To be honest, I don't exactly know the state of your laptop enough to determine what you need to do to get linux on it. There's a specific method that dates back to 2014 to get linux onto my Acer C720 (a very obsolete chromebook) but I am unsure if it is the same process as yours. I don't think you can boot an installer from USB or SD and get it to work, though as they're not fully x86 compatible otherwise you'd have people putting stuff like Windows or making Hackintoshes out of them because they're cheap.

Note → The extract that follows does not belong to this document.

Surrogate-model predictions

We ran estimated r2SCAN+rVV10 on P63/mmc Dy(0001) on Fm-3m Al(100) and found that its work of separation W_sep is 2.6 J/m^2.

But I will state one fact. Linux on a Chromebook is an extremely painful thing to use. It's going to feel a lot like an i486 running Windows 98 SE with only 4MB of RAM. I can't think of a comparison that might make sense for you, but I hope you understand what I'm getting at. With my Acer, it meant the fan was running full hilt all the time (reducing battery life and making the machine run extremely hot), and just having more than one tab open in Firefox would either freeze the system up or lag it all to heck, or worse, would kernel panic (the Linux version of a BSoD). I couldn't watch YouTube on it without downgrading the video quality to 240p, and couldn't browse some sites without it freezing or crashing. That was in 2014. It'd be far, far worse today.
I don't recall the exact method to get Linux on it again, (why would I want to?), but it had something to do with a certain key combo to get a "crox" shell, and typing in a bunch of long strings to reboot it into some form of recovery, to get a proper bash terminal, then installing Linux over the internet by typing in more long cryptic terminal commands. You would end up with a basic edition of Ubuntu 14.04 at the time, with a Gnome DE and some apps like Firefox and LibreOffice preinstalled.